= What the task requires =
Copy out each line of the data that holds the string "gallium".

(Collected data)
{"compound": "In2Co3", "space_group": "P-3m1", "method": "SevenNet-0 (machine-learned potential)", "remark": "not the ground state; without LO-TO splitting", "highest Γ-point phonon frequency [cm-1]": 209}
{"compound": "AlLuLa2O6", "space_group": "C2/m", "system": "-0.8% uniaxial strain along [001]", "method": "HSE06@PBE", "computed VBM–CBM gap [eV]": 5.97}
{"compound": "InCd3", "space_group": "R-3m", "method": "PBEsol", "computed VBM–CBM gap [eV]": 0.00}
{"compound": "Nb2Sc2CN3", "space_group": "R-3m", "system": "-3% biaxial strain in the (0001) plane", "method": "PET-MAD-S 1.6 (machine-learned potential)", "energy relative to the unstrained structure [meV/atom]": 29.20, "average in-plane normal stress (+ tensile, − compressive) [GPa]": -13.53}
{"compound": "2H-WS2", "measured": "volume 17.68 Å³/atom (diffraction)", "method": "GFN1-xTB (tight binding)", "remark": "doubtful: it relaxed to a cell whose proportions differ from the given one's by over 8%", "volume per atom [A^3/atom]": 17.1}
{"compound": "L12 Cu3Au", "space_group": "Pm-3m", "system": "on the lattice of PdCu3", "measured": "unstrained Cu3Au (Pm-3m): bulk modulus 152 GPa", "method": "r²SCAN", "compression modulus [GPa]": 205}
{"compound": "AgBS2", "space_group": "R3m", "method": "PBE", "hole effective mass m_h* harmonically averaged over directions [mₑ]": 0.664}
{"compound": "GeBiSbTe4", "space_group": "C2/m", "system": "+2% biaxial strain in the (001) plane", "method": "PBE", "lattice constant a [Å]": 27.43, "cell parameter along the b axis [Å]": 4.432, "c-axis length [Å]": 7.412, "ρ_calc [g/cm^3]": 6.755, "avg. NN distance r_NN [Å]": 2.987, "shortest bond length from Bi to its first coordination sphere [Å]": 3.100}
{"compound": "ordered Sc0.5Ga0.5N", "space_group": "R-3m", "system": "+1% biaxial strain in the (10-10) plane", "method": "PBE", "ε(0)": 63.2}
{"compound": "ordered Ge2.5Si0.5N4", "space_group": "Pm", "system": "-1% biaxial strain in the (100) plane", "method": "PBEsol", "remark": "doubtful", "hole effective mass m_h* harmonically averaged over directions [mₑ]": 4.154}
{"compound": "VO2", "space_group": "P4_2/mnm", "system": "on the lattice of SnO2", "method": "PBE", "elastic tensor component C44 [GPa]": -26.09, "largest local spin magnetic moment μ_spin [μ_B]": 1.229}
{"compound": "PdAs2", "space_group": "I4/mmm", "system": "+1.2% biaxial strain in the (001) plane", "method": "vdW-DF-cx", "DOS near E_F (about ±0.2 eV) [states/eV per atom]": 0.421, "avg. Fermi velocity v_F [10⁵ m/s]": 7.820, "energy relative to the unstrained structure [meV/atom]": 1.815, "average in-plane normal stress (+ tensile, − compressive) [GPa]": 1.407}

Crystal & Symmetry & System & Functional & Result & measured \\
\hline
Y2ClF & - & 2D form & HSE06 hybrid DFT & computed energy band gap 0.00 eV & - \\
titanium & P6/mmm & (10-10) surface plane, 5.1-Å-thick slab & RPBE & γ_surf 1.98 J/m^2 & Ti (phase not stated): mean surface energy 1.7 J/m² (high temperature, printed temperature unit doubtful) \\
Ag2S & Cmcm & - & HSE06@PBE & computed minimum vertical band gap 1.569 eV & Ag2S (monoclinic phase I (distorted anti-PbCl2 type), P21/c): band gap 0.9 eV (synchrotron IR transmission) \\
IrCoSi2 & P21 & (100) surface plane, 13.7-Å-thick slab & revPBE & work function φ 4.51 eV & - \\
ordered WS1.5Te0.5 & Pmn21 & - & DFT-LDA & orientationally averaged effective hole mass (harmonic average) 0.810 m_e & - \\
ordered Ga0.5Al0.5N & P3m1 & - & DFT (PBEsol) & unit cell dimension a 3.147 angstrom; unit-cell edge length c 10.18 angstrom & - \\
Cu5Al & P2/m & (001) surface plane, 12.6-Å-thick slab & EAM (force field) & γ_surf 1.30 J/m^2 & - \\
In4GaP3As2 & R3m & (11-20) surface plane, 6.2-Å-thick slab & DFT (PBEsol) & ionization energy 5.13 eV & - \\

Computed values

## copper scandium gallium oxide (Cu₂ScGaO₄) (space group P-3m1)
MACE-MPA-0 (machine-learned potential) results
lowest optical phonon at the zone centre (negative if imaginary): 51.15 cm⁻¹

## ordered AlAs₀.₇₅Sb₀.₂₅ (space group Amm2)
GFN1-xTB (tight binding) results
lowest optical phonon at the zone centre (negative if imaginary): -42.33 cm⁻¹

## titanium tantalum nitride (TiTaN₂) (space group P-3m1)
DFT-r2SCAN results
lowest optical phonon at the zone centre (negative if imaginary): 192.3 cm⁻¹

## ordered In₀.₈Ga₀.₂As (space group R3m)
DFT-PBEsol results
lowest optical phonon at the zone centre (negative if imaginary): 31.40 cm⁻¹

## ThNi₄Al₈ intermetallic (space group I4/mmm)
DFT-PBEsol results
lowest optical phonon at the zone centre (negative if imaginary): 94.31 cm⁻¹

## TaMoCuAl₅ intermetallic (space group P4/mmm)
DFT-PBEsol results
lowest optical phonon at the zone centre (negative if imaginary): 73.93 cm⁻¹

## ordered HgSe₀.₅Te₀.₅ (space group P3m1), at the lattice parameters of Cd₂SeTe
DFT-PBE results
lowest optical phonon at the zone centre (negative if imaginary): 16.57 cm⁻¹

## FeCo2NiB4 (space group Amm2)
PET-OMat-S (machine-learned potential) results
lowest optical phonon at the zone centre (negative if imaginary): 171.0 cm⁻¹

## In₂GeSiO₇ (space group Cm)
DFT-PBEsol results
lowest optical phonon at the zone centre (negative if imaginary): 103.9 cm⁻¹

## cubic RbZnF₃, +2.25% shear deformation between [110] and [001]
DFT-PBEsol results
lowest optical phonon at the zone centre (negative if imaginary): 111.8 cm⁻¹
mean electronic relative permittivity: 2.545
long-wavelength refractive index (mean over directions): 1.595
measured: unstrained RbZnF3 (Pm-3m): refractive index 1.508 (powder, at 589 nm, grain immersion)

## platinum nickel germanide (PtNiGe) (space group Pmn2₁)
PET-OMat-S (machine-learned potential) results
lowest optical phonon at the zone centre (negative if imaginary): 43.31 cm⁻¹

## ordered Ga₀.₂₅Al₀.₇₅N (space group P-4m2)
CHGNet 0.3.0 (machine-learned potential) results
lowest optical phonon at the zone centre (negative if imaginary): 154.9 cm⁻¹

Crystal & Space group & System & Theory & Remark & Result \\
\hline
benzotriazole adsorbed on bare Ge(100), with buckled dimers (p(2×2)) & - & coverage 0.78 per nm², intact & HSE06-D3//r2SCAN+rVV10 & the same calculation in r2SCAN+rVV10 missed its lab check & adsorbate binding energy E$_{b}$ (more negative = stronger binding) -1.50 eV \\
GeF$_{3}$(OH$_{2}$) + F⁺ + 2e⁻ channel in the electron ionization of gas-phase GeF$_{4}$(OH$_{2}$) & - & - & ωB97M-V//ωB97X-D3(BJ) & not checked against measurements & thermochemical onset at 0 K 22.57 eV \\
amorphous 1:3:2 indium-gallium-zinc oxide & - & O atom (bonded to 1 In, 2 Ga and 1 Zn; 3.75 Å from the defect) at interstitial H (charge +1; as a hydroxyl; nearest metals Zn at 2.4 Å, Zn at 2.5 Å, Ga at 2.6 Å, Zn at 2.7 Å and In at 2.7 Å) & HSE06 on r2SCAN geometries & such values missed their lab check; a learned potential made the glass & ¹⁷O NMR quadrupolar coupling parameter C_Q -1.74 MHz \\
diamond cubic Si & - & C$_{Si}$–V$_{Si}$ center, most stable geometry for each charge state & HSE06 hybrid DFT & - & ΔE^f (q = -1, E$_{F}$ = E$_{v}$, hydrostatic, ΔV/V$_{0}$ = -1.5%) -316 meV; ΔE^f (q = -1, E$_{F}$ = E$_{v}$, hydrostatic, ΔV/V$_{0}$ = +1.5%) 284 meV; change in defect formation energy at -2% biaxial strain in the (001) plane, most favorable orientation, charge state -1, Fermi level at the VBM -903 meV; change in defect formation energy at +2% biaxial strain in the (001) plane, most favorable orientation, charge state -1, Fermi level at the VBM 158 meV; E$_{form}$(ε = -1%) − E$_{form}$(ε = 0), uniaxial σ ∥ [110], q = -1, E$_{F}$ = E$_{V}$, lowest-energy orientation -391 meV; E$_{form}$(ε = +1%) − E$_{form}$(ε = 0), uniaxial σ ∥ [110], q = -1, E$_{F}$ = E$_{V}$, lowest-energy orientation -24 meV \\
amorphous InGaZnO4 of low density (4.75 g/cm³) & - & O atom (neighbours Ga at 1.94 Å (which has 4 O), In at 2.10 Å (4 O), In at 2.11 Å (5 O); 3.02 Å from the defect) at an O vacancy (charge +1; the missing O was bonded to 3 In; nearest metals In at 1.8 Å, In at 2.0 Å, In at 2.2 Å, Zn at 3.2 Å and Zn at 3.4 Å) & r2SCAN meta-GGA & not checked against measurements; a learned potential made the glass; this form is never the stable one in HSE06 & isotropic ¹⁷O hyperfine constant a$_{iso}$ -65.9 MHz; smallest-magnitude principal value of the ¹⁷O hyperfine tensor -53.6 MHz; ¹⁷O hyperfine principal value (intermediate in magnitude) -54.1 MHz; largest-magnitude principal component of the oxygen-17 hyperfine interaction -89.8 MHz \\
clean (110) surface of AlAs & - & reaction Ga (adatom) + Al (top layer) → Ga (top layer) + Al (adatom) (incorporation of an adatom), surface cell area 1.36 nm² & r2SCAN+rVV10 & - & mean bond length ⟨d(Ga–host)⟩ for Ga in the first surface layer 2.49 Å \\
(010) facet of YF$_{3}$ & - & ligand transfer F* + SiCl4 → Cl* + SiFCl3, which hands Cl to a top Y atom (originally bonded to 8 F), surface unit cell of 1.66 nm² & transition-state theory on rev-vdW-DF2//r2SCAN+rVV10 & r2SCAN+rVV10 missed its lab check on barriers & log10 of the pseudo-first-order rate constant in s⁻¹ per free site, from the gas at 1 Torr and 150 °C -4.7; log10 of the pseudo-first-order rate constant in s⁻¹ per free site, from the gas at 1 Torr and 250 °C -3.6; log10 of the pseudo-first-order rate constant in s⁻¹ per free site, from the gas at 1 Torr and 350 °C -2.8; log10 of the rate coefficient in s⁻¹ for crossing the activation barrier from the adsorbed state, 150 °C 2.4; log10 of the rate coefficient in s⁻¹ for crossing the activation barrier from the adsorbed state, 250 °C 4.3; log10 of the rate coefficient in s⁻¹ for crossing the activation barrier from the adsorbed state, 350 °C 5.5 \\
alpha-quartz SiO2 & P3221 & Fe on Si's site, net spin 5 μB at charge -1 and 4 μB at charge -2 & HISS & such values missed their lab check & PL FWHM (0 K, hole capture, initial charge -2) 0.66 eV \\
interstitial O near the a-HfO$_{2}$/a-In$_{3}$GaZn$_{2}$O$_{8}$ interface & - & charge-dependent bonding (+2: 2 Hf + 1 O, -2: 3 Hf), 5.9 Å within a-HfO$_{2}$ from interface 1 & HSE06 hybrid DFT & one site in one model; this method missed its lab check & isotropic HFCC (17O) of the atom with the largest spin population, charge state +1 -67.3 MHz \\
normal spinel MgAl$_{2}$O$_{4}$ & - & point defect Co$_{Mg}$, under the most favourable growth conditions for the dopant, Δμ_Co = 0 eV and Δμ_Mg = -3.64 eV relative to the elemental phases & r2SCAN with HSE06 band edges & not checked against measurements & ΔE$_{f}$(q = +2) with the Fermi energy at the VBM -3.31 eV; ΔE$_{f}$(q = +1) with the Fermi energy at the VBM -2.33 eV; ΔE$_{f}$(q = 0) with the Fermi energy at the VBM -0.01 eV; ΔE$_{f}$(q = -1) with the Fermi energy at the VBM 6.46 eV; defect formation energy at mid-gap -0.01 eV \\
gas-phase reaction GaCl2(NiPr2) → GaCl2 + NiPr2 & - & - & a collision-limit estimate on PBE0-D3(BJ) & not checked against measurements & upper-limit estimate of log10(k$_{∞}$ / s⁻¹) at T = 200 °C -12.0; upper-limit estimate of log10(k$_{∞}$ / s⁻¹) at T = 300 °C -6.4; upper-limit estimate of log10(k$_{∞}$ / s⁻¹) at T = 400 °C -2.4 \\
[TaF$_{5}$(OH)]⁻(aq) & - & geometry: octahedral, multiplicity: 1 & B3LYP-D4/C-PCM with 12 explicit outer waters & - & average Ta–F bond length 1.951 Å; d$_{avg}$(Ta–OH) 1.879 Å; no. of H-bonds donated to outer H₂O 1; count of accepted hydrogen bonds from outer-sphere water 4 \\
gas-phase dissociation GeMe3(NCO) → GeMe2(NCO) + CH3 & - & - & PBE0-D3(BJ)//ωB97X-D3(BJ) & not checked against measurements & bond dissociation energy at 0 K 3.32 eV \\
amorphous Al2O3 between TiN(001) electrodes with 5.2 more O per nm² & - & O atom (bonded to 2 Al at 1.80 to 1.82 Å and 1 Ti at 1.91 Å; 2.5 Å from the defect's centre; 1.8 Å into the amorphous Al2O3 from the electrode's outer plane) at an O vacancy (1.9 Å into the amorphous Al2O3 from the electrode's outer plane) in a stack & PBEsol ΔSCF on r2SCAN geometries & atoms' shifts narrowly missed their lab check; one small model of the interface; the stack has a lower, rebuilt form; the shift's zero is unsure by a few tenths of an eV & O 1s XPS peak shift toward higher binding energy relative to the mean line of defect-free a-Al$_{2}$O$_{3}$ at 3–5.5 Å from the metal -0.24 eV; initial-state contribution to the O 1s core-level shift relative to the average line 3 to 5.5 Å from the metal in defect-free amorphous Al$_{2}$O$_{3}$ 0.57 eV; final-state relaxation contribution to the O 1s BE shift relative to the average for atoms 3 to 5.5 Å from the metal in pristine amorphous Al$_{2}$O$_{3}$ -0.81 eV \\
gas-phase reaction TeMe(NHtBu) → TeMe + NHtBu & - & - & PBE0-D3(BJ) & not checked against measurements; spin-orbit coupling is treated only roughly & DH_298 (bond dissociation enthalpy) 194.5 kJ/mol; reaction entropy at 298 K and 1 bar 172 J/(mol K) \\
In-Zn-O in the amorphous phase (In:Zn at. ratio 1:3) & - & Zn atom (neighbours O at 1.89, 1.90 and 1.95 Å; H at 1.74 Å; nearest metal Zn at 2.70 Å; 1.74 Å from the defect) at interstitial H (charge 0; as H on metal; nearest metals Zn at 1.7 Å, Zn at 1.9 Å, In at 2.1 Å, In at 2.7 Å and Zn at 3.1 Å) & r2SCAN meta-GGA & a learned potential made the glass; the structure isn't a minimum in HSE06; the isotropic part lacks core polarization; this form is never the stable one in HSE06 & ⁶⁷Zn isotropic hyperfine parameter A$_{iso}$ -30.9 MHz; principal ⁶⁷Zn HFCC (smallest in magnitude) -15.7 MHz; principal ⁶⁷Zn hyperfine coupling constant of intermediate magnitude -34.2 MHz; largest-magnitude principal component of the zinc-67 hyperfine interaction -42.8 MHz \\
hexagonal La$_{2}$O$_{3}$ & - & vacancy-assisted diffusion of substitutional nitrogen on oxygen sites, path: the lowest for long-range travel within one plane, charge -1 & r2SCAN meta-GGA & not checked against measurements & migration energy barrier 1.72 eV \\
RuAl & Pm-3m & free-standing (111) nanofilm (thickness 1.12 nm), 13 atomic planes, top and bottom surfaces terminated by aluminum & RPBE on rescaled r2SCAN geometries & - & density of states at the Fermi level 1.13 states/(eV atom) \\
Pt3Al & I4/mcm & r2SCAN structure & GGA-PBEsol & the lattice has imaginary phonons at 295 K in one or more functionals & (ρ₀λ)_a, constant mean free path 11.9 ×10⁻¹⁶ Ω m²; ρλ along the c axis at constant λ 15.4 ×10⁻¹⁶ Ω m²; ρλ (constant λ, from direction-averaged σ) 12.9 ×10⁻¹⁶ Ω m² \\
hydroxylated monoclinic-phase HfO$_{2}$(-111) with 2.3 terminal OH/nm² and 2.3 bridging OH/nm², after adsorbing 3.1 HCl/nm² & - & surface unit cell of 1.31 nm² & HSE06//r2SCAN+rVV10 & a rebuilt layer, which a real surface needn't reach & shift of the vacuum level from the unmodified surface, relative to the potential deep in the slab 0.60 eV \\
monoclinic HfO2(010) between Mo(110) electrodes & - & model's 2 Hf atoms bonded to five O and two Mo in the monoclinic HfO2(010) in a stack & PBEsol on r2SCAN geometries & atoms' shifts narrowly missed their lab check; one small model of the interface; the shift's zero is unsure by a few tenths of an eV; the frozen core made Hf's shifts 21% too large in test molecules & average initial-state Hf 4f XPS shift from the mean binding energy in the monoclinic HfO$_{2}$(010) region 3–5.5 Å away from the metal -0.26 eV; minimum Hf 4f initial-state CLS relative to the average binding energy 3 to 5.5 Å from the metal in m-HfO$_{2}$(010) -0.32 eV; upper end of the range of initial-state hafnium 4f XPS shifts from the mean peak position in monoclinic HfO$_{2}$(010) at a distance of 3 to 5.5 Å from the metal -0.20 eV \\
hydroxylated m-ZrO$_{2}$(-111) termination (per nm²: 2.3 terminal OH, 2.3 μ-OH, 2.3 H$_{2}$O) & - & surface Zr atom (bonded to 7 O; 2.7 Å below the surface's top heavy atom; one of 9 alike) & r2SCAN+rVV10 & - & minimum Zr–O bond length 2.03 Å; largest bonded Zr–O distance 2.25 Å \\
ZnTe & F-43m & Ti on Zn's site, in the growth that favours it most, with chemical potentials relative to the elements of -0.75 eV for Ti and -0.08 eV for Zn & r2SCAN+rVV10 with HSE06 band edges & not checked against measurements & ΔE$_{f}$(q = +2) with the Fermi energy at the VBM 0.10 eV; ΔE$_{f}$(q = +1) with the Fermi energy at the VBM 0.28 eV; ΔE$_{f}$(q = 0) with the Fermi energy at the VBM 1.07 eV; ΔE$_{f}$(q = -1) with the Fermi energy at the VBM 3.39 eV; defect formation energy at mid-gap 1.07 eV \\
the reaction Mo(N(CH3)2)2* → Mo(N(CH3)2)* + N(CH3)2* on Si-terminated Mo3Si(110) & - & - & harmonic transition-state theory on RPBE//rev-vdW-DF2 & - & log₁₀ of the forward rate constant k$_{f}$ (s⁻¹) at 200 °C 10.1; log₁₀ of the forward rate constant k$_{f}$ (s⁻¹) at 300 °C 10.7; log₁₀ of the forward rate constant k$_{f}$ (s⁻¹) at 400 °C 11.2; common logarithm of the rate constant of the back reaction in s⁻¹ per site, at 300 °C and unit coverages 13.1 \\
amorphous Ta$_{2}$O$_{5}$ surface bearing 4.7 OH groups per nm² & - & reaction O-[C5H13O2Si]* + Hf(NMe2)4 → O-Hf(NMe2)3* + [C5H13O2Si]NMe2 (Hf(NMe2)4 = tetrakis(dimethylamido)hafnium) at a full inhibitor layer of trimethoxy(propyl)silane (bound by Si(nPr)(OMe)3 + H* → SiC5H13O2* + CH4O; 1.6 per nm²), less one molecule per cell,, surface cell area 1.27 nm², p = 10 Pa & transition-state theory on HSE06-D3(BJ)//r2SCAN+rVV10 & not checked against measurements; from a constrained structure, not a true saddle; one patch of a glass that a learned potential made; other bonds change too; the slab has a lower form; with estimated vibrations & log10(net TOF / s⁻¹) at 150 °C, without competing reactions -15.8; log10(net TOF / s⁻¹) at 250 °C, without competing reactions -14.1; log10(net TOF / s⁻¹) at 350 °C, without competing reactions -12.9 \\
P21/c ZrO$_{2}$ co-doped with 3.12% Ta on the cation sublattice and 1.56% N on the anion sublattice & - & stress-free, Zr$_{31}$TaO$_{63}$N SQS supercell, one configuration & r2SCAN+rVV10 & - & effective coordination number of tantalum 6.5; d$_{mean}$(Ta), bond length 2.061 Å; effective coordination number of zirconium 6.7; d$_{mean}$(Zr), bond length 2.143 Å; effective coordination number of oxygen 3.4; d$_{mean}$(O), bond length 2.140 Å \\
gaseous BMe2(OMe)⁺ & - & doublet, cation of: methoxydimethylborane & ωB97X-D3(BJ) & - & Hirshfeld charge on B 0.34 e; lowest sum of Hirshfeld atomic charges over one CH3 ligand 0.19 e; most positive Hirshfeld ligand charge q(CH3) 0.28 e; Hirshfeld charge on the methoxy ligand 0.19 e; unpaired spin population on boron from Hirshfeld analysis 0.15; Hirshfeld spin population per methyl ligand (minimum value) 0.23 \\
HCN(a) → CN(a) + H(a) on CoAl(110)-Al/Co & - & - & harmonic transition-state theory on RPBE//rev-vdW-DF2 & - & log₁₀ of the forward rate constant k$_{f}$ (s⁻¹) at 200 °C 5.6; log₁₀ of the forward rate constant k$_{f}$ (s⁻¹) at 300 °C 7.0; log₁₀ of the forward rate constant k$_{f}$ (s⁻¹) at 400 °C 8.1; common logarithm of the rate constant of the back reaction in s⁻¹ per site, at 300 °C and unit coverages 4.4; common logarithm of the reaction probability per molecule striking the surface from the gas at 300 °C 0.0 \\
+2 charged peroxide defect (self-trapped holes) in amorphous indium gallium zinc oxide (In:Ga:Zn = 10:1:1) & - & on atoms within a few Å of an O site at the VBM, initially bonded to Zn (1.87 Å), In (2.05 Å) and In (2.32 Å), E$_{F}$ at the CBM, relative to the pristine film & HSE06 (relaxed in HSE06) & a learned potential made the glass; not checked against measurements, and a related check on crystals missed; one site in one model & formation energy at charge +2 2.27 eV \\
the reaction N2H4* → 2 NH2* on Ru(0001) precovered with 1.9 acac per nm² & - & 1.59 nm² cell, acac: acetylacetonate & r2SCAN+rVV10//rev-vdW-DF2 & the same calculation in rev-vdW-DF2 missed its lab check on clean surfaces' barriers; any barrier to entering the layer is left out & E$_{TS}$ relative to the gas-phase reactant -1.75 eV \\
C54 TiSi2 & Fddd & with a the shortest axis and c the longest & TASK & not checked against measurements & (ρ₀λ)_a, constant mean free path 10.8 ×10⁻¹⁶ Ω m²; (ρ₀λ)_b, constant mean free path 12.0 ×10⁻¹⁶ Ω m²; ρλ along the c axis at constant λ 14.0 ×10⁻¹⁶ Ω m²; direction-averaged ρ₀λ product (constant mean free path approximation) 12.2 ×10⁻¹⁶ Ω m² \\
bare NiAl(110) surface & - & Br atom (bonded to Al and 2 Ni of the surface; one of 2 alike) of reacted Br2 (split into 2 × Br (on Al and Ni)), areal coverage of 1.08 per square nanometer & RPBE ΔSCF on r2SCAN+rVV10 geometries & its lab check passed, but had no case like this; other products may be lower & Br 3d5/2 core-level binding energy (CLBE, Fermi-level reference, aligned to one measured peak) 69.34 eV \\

= Solved problem =
## copper scandium gallium oxide (Cu₂ScGaO₄) (space group P-3m1)
amorphous 1:3:2 indium-gallium-zinc oxide & - & O atom (bonded to 1 In, 2 Ga and 1 Zn; 3.75 Å from the defect) at interstitial H (charge +1; as a hydroxyl; nearest metals Zn at 2.4 Å, Zn at 2.5 Å, Ga at 2.6 Å, Zn at 2.7 Å and In at 2.7 Å) & HSE06 on r2SCAN geometries & such values missed their lab check; a learned potential made the glass & ¹⁷O NMR quadrupolar coupling parameter C_Q -1.74 MHz \\
+2 charged peroxide defect (self-trapped holes) in amorphous indium gallium zinc oxide (In:Ga:Zn = 10:1:1) & - & on atoms within a few Å of an O site at the VBM, initially bonded to Zn (1.87 Å), In (2.05 Å) and In (2.32 Å), E$_{F}$ at the CBM, relative to the pristine film & HSE06 (relaxed in HSE06) & a learned potential made the glass; not checked against measurements, and a related check on crystals missed; one site in one model & formation energy at charge +2 2.27 eV \\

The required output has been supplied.